Running point on the effort is Jay Work, the owner of the four Grateful J's Grateful Deadhead shops spread around Broward and Palm Beach counties. Basically, for the businessman, it's all déjà vu.

In 2010, as Rep. Darryl Rouson pushed through a bill that sought to limit bong and pipe sales to stores that did 75 percent of their sales from tobacco, Work went on the defensive. He organized 32 head shops in a class-action lawsuit against the law. That case was finally decided in the state's favor last October, prompting Rouson to move forward with the more hard-core ban.
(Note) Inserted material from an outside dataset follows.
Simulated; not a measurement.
{"formula": "RbRaVS4", "space_group": "P2_1/m", "property": "orbital make-up of the electronic states", "method": {"name": "r²SCAN+rVV10, with Löwdin's projections of the states", "program": "our DFT code", "known_error": "In our tests on 61 crystals, our DFT code and VASP agreed within 0.05 eV on a centre and 1 point on a share nine times in ten, but another choice of orbitals often changes a share by 10 to 60% of itself, and typically moves a centre by 0.1 eV, or by 0.3 for an early metal's d and 0.7 for a metal's p."}, "notes": ["Our DFT code projects the states on free atoms' orbitals, made orthogonal by Löwdin's method, and our own script averages over energy, so counts and shares are approximate.", "A shell's centre is the mean energy of the middle 80% of its filled states, over all its element's atoms, and its marks are the means around their 10% and 90% points. Its count includes its share of the bonds, so a formally empty shell has one too.", "Energies are from the valence-band top, and states are counted down to −17 eV. A shell may have gaps between its marks, so its centre is a mean and needn't be a level. Weight in a distant band can pull a mark far out, and the centre too.", "The shares of the highest filled and the lowest empty state are means over any states that are degenerate with them. Those within 0.3 eV can differ, since a flatter band nearby can outweigh that state.", "The rest of the states lies in shells that aren't named, such as most elements' outer s, or in no orbital, as between the atoms. Most metals' empty p shells aren't projected on, so their neighbours' counts and shares take in part of that weight.", "The empty d shell of Ra is projected on for the shares, and not for the counts.", "The d shell of Ra is wide enough to take in part of the neighbours' states, so its weight in the filled states can be too high.", "These states are calculated without spin–orbit coupling, which would split Rb 4p.", "The remaining notes are on the crystal's structure and ground state.", "Nearly all the compounds of Ra from which the hull is built are copies of like elements' compounds, so a missing competing phase is likelier than usual.", "The gap in r²SCAN+rVV10 is typically 20 to 30% too narrow, by our tests."], "structure": {"cell": {"a": 6.777, "b": 6.811, "c": 9.354, "beta": 108.96}, "sites": [["Rb", "2e", 0.1686, 0.25, 0.4115], ["Ra", "2e", 0.2804, 0.25, 0.9687], ["V", "2e", 0.6739, 0.25, 0.7796], ["S", "2e", 0.829, 0.25, 0.0247], ["S", "2e", 0.8935, 0.25, 0.66], ["S", "4f", 0.5239, 0.0009, 0.2757]], "relaxed_in": "r²SCAN+rVV10", "starting_structure": "a guess, made by putting other elements into another crystal's structure, with its cell estimated from like compounds, by learned potentials and a fit to DFT's volumes"}, "values": {"filled_shells": {"Rb 4p": {"electrons_per_atom": 6.0, "centre_eV": -9.88, "lower_mark_eV": -10.1, "upper_mark_eV": -9.7}, "V 3d": {"electrons_per_atom": 3.7, "centre_eV": -2.24, "lower_mark_eV": null, "upper_mark_eV": -1.7}, "S 3p": {"electrons_per_atom": 4.8, "centre_eV": -1.71, "lower_mark_eV": -2.8, "upper_mark_eV": -0.4}}, "shares_within_0.3_eV_of_the_valence_band_top_percent": {"S 3p": 94, "Ra 6d": 2, "V 3d": 1, "the rest": 2}, "shares_within_0.3_eV_of_the_conduction_band_bottom_percent": {"V 3d": 67, "S 3p": 23, "Ra 6d": 4, "the rest": 6}, "shares_of_the_highest_filled_state_percent": {"S 3p": 96, "V 3d": 1, "Ra 6d": 1, "the rest": 1}, "shares_of_the_lowest_empty_state_percent": {"V 3d": 70, "S 3p": 19, "Ra 6d": 5, "the rest": 6}}, "ground_state": {"method": "r²SCAN+rVV10", "program": "our DFT code", "energy_above_hull_meV_per_atom": 0, "magnetic_order": "none"}, "notes_on_the_results": {"notes": ["Part of V 3d lies far down, among the s bands, which pull its lower mark down to −5.4 eV, so that isn't given as a value.", "The highest energy at which Rb 4p holds most of the states is −9.61 eV, and the next band begins 6.40 eV above that."]}, "run_times": {"this_property": ["Our DFT code, r²SCAN+rVV10 single point with density of states, 2 runs (14 atoms, 48 k-points, 504-point k-mesh for the density of states): 24 to 27 s each on 16 vCPUs (AMD EPYC).", "Of these, the runs added for the analysis of the shells (methods run: r²SCAN+rVV10) used 7.2 vCPU-minutes.", "Of these, the runs added for the analysis of the band edges (methods run: r²SCAN+rVV10) used 6.4 vCPU-minutes.", "A calculation may also rest on runs that weren't added for it."]}}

"This is one man's vendetta," Work tells New Times. "He made a law, he got it approved, and then he decided his wasn't good enough." Work explains that after the last suit was settled, he never expected to face off again against an effort to police his business. In fact, he opened more Grateful J stores in the wake of the 2010 action, figuring that law at least clarified the legal position of smoking devices.

Once again, Work has put out a Bat signal to people who could be see their business and livelihood hurt. He's organizing a formal association of interested parties. Both shop owners and artisans are invited to join "if they are willing to put up money to defend our right to sell what we sell," Work says.

"We have retailers and interested parties across Florida who have been contributing to the fight here," adds Tim Dandar, Work's attorney. The organized head shop owners have also hired a Tallahassee lobbyist named Albert Balido to explain their position to legislators. If that doesn't work and Rouson's bill becomes law, the group will again go to the courts to fight the action.

Dandar is mum on what form the legal action will take at this point -- they're waiting to see how the final bill is amended. But if the bong ban does pass, bet on a challenge.